Financial Impact and Cost/Benefit Considerations: As discussed in Executive Session.

 

Discussion

In light of certain changes to its offered health insurance benefits, Pedernales Electric Cooperative, Inc. (PEC or the Cooperative) is required to amend and restate the Pedernales Electric Cooperative, Inc.
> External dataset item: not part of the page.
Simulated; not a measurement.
{"material": "amorphous Al₅₄La₄₆ oxide", "family": "amorphous high-κ oxides", "design": {"base": "Al", "second": "La", "second_percent": 46, "third": null, "third_percent": 0, "fourth": null, "fourth_percent": 0, "nitrogen": 0}, "nominal_atomic_percent": {"Al": 21.6, "La": 18.4, "O": 60.0}, "method": "The learned potential PET-MAD-S 1.6 cooled 6 melts of about 100 atoms (starting temperature 3500 to 4000 K) at 76 to 88 K/ps, with its pressure corrected to DFT's, to 45% of their starting temperature, and then to 300 K in a few ps. r²SCAN+rVV10 then relaxed each glass's atoms and volume at 0 K. Springs kept the hot anions from pairing. So fast a quench leaves more disorder than a real glass has, and the composition may really crystallise or unmix. VASP then calculated the cells in r²SCAN+rVV10 at one k-point, without spin. A cell counts as relaxed if no force is over 0.15 eV/Å. A learned potential proposes how the ions follow a strain or a field, and directions in which it slides are pinned. That can leave one cell's modulus a fifth too high. The moduli are Voigt's averages, an upper bound. Neighbours are counted within 1.32 times the cation's usual distance to its three nearest anions, and their means are over the cations. The mean bond length averages each kind of bond's median. The formation energy is from the elements' crystals and molecules, whose runs had their own cutoff and k-meshes, with no correction. The electrons' responses are plain r²SCAN's. The spectrum is of independent electrons on a finer mesh, with the empty bands raised by HSE06's shift. Tauc's line is fitted where α is 30,000 to 200,000 per cm, and no gap is given where it ends well below the cells' lowest transitions. The index is at 633 nm, from ε∞ in a finite field, with that spectrum's dispersion.", "check_against_measurements": {"summary": "Against measurements on dense films and bulk glasses of oxides and oxynitrides, this method's mean error, and its root-mean-square error in a change, were: density 1% low and 5% (45 cases); Young's modulus 18% low and 21% (29 cases); index 1% high and 3% (34 cases); dielectric constant κ 3% low and 37% (76 cases); Tauc gap 13% low and 23% (31 cases, and 1 with no value). Over amorphous materials of all sorts, they were 1% high and 2% for 50 bond lengths, and 1% high and 13% for 53 coordination numbers. No formation energy or thermal conductivity was compared.", "properties": {"density": {"bar": "met", "least_change_taken_as_resolved": "12%"}, "Young's modulus": {"bar": "missed, with an error in a change of 21% (23% among films), against a bar of 11% and 64% for predicting no change", "least_change_taken_as_resolved": "26%"}, "refractive index": {"bar": "missed, with an error in a change of 4.1% among films, against a bar of 3.5% and 19% for predicting no change", "least_change_taken_as_resolved": "7%"}, "dielectric constant κ": {"bar": "missed, with an error in a change of 37% (45% among films), against a bar of 15% and 90% for predicting no change", "least_change_taken_as_resolved": "57%"}, "Tauc gap": {"bar": "missed, with an error in a change of 23%, against a bar of 9% and 39% for predicting no change", "least_change_taken_as_resolved": "26%"}, "mean bond length": {"bar": "missed, with an error in a change of 2.7% among films, against a bar of 2% and 22% for predicting no change", "least_change_taken_as_resolved": "4%"}, "mean coordination number": {"bar": "missed, with an error in a change of 13% (15% among films), against a bar of 10% and 69% for predicting no change", "least_change_taken_as_resolved": "17%"}}}, "known_limit": "In the comparison with measurements, five of nine films with much La or Zr had a calculated κ of 1.6 to 1.8 times the measured one, though two of LaLuO₃ had a third too little. So a rise in κ that comes from adding either may not be real.", "density_g_per_cm3": {"mean": 4.829, "standard_error": 0.018, "cells": 6}, "youngs_modulus_gpa": {"mean": 98.293, "standard_error": 1.713, "cells": 6}, "refractive_index": {"mean": 1.873, "standard_error": 0.004, "cells": 4}, "static_dielectric_constant": {"mean": 16.118, "standard_error": 0.271, "cells": 4}, "tauc_gap_ev": {"mean": 5.672, "standard_error": 0.052, "cells": 4}, "mean_coordination": {"mean": 5.471, "standard_error": 0.045, "cells": 6}, "mean_bond_length_angstrom": {"mean": 2.193, "standard_error": 0.008, "cells": 6}, "formation_energy_ev_per_atom": {"mean": -3.486, "standard_error": 0.006, "cells": 6}, "reuss_lower_bound_on_youngs_modulus_gpa": 91.194, "neighbours": {"Al": {"O": {"number": 4.254, "median_distance_angstrom": 1.773}}, "La": {"O": {"number": 6.909, "median_distance_angstrom": 2.499}}, "O": {"Al": {"number": 1.536, "median_distance_angstrom": 1.773}, "La": {"number": 2.111, "median_distance_angstrom": 2.499}}}, "spectrum": {"note": "Near and below the gap it includes the defect states that so fast a quench leaves.", "photon_energy_ev": [4.7, 5.2, 5.7, 6.2, 6.7, 7.2, 7.7, 8.2, 8.7], "epsilon_2": [0.0, 0.001, 0.063, 0.29, 0.985, 2.139, 2.847, 3.164, 3.434]}, "notes_on_the_results": {"remarks": ["HSE06's highest filled and lowest empty levels at Γ, which may be a defect's, lie 5.08, 5.13, 5.17, 5.19 eV apart in the cells. It puts the six levels on each side of the gap 1.24 eV further apart, on average, than r²SCAN does.", "Tauc's line is fitted to the cells' mean r²SCAN spectrum of independent electrons, raised by that much, where α is 30,000 to 200,000 cm⁻¹. α first reaches 10,000 cm⁻¹ at 5.75 eV and 100,000 cm⁻¹ at 6.60 eV.", "The cells' own indices are 1.870, 1.874, 1.884, 1.865, and those cells' mean density is 4.850 g/cm³."]}, "run_times": ["melt and quench on the learned potential PET-MAD-S 1.6 (with VASP's single points, to correct its pressure), 6 runs (100 atoms): 3,778 to 7,904 s each on 4 vCPUs (AMD EPYC, Intel Xeon).", "r²SCAN+rVV10 relaxation in VASP, 6 runs (100 atoms): 300 to 2,485 s each on 16 vCPUs (AMD EPYC, Intel Xeon).", "r²SCAN response to a field in VASP, 4 runs (100 atoms): 2,413 to 3,812 s each on 16 vCPUs (AMD EPYC).", "r²SCAN+rVV10 force constants in VASP, 4 runs (100 atoms): 743 to 1,813 s each on 16 vCPUs (AMD EPYC, Intel Xeon).", "r²SCAN+rVV10 elastic constants in VASP, 6 runs (100 atoms): 1,169 to 2,961 s each on 16 vCPUs (AMD EPYC, Intel Xeon).", "HSE06 levels in VASP, 4 runs (100 atoms): 340 to 462 s each on 16 vCPUs (AMD EPYC, Intel Xeon).", "r²SCAN optical spectrum in VASP, 4 runs (100 atoms): 1,142 to 1,576 s each on 16 vCPUs (AMD EPYC, Intel Xeon).", "r²SCAN response to a field in VASP (again, by damped steps, as the Born charges had missed their sum rule) (100 atoms): 3,593 s on 16 vCPUs (AMD EPYC)."]}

Welfare Benefit Plan (Wrap Plan) document to comply with mandatory and certain optional requirements of law, and to make several optional design changes to the Plan.

 

Body

WHEREAS PEC sponsors and maintains the Wrap Plan, originally adopted by its Board of Directors (Board) and most-recently amended and restated effective January 1, 2023;

 

WHEREAS, effective January 1, 2025, the PEC is required to amend and restate the Wrap Plan, consistent with its terms, to comply with mandatory and certain optional requirements of law;

 

NOW, THEREFORE, BE IT RESOLVED BY THE BOARD OF DIRECTORS OF THE COOPERATIVE that the proposed amendments to the Wrap Plan are approved, effective January 1, 2025, in substantially the form presented to the Board in Executive Session;

 

BE IT FURTHER RESOLVED BY THE BOARD OF DIRECTORS OF THE COOPERATIVE that each of the officers of the Cooperative is hereby individually authorized, empowered and directed to take all actions and steps necessary or advisable to implement the amendment and restatement of the Wrap Plan in accordance with the terms of the Wrap Plan and applicable law;

 

BE IT FURTHER RESOLVED BY THE BOARD OF DIRECTORS OF THE COOPERATIVE that any and all actions taken prior to the date hereof by an officer of the Cooperative or other authorized Cooperative employee in respect of, related to or in connection with the preceding resolutions are hereby ratified, confirmed and approved in all respects;

 

BE IT FURTHER RESOLVED BY THE BOARD OF DIRECTORS OF THE COOPERATIVE that the officers of the Cooperative are authorized and empowered individually to execute and deliver such additional agreements, instruments and documents, and to take or cause to be taken such other actions, as the officer may deem necessary, advisable or appropriate to implement the purposes and intent of the foregoing resolutions; each such agreement, instrument and document to be in such form and to contain such terms and conditions, consistent with the foregoing resolutions, as the officer may approve, the execution and delivery of any such agreement, instrument or document by the officer or the taking of such action to be conclusive evidence of such authorization and approval; and

 

BE IT FURTHER RESOLVED BY THE BOARD OF DIRECTORS OF THE COOPERATIVE that the Board hereby delegates to the General Counsel of the Cooperative full authority to approve and execute any and all future amendments to the Wrap Plan, and to take all actions and execute all documents necessary or appropriate to effectuate such amendments, without further action or approval by the Board.